John J. O'Connor creates works that meander through a complex course. From a starting point in personal data (the artist's weight), chance (the roll of a die or winning lottery numbers) or statistics (the largest peaks and falls in the history of the U.S. stock market, or results from a Gallup poll concerning public confidence in the government), O'Connor's works, made from graphite, colored pencil, paint and found materials, are composites of quirky decisions, seemingly illogical tangents and obscure codes that end in a practice that is as much an homage to visualizing information as it is to pure abstraction. While giving form to formless information and pattern to seemingly patternless data, the artist simultaneously gives abstract mark-making some quantitative and measurable meaning.

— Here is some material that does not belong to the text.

α-cristobalite SiO2(101) with 4.9 single Si-OH groups per nm², etch step (*O)3SiF + CH2F2(g) → (*O)2SiF2 + *OCH2F (CH2F2 breaking the Si-O back bond), A = 1.63 nm² per surface cell by transition-state theory on r2SCAN+rVV10 (remark: this method missed its lab check on barriers) => log10 of the rate of crossing the barrier in s⁻¹ (from the gas at 1 Torr, per free site, 25 °C) -36.4, log10 of the rate of crossing the barrier in s⁻¹ (from the gas at 1 Torr, per free site, 250 °C) -20.2, log10 of the rate of crossing the barrier in s⁻¹ (from the gas at 1 Torr, per free site, 600 °C) -11.2, log10 of the rate constant of crossing the barrier in s⁻¹ (from the adsorbed state, 25 °C) -31.8, log10 of the rate constant of crossing the barrier in s⁻¹ (from the adsorbed state, 250 °C) -13.2, log10 of the rate constant of crossing the barrier in s⁻¹ (from the adsorbed state, 600 °C) -3.2
H-terminated Si(110) except at the reaction site, reaction SiHCl3(g) → SiHCl2* + Cl* (dissociative adsorption) at two bonded surface atoms (bare Ge and bare Ge), lateral cell area of 1.25 nm² by transition-state theory on RPBE//r2SCAN+rVV10 (remark: r2SCAN+rVV10 missed its lab check on barriers) => log10 of the rate of crossing the barrier in s⁻¹ (from the gas at 1 Torr, per free site, 400 °C) -6.4, log10 of the rate of crossing the barrier in s⁻¹ (from the gas at 1 Torr, per free site, 600 °C) -4.7, log10 of the rate of crossing the barrier in s⁻¹ (from the gas at 1 Torr, per free site, 800 °C) -3.5, log10 of the rate of crossing the barrier in s⁻¹ (from the gas at 1 Torr, per free site, 1000 °C) -2.7
otherwise saturated H/Si(001)-(2×1) surface, reaction Si3H8(g) → Si3H7* + H* (dissociative adsorption) at the two atoms of one dimer (bare Si and bare Si), lateral cell size 2.36 nm² by transition-state theory on rev-vdW-DF2//r2SCAN+rVV10 (remark: r2SCAN+rVV10 missed its lab check on barriers) => log10 of the rate of crossing the barrier in s⁻¹ (from the gas at 1 Torr, per free site, 400 °C) 3.3, log10 of the rate of crossing the barrier in s⁻¹ (from the gas at 1 Torr, per free site, 600 °C) 2.5, log10 of the rate of crossing the barrier in s⁻¹ (from the gas at 1 Torr, per free site, 800 °C) 2.1, log10 of the rate of crossing the barrier in s⁻¹ (from the gas at 1 Torr, per free site, 1000 °C) 1.9, log10 of the rate constant of crossing the barrier in s⁻¹ (from the adsorbed state, 400 °C) 11.3, log10 of the rate constant of crossing the barrier in s⁻¹ (from the adsorbed state, 600 °C) 11.5
β-Si3N4(0001) surface with 6.0 NH2/nm² and 6.0 NH/nm², reaction N-Hf(C5H5)(NMe2)2* + NH3 → N-Hf(C5H5)(NH2)(NMe2)* + HNMe2 (co-reactant's ligand exchange; following N-H* + HfCp(NMe2)3 → N-Hf(C5H5)(NMe2)2* + HNMe2; the grafted Hf is bonded to one NH of the surface), lateral cell area of 1.50 nm² by transition-state theory on r2SCAN+rVV10 (remark: this method missed its lab check on barriers) => log10 of the rate of crossing the barrier in s⁻¹ (from the gas at 1 Torr, per free site, 100 °C) -2.5, log10 of the rate of crossing the barrier in s⁻¹ (from the gas at 1 Torr, per free site, 200 °C) -1.6, log10 of the rate of crossing the barrier in s⁻¹ (from the gas at 1 Torr, per free site, 300 °C) -0.9, log10 of the rate of crossing the barrier in s⁻¹ (from the gas at 1 Torr, per free site, 400 °C) -0.4, log10 of the rate constant of crossing the barrier in s⁻¹ (from the adsorbed state, 100 °C) 3.1, log10 of the rate constant of crossing the barrier in s⁻¹ (from the adsorbed state, 200 °C) 4.9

Throughout his process, the artist clearly follows a highly personal logic and openly borrows from the major artistic movements of the last century: the Modernist belief that flatness kills illusion and reveals truth, moments of Abstract Expressionistic paint application, Pop Art's use of signs and symbols, Op Art's perceptual experience and patterning, the role of an artist's body and chance in Performance, and Conceptual Art's creation of pictorial images driven by non-visual information.

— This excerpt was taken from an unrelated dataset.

Computed values

CuTeF6 in P-1; r2SCAN (remark: without LO-TO splitting); ω_max(Γ): 512 cm⁻¹
ordered BaSe0.5S0.5 in Pmmn, #59; r2SCAN+rVV10 (remark: without LO-TO splitting); ω_max(Γ): 194 cm⁻¹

Today's headlines, a political speech, a statistical graph or even the physical attributes of the paper on which the artist draws become coded line, color, shape and text, a translation that at once makes the source material more visible and less legible. O'Connor's unique hybrid of bewildering data, far-flung references, mind maps, invented systems, and pseudo- scientific research make the panoply of information embedded in each drawing rarely accessible and impossible to decode. What is apparent to the viewer who attempts to read the work is scattershot surfaces with abrupt shifts, disjointed areas, visual tangents and spindly bits of text that, despite their discordant nature, become a single expression of many complex thoughts, aesthetically mimicking the non-visual material that served as the starting point.
On view in C'OD(e)R will be large scale colored pencil works on paper, among them Apophis, the artist's visualization of a prediction by NASA scientists that an asteroid will strike the Earth in the year 2036, and A Revolution, which is based on phrases used by a hypnotist. Also to be included are a selection of new sculptures and a floor drawing based on tracings of the counties with the highest and lowest incidences of poverty, education, living standards, and migration, according to the 2006 U.S. Census.

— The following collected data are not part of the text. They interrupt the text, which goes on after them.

First-principles data

compound; symmetry; functional; HSE06 electronic dielectric constant
selenium dioxide; No. 135; HSE06, on the structure from r2SCAN+rVV10; 3.72
Bi2O(SeO3)2; No. 138; HSE06, on the structure from r2SCAN+rVV10; 4.87
BaZnCl2F2; Cmc21; HSE06, on the structure from r2SCAN; 2.83
germanium diselenide; No. 14; HSE06, on the structure from r2SCAN+rVV10; 6.01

John J. O'Connor received a Master of Fine Arts and Master of Art History from Pratt Institute in 2000. He attended the Skowhegan School of Painting and Sculpture in that same year, and has received a New York Foundation for the Arts grant in painting, and the Pollock- Krasner Foundation grant. In 2008, O'Connor had a solo exhibition at Pierogi Gallery in Brooklyn, titled "Flannel Tongue," and another at Martin Asbaek Projects (Copenhagen). Upcoming exhibitions include a three-person exhibition at The Lab (Dublin, Ireland), and a solo show in the spring at Pierogi (Brooklyn). The artist's work was recently reproduced in Esopus Magazine, Psychedelic - Optical and Visionary Art from the 1960's (MIT Press), and MOMA's catalogue of recently acquired works on paper. He recently presented his work inconversation with Fred Tomaselli at the New Museum, and his work is included in the collections of the Museum of Modern Art , Whitney Museum of American Art, Weatherspoon Museum, Southern Methodist University, and New Museum of Contemporary Art.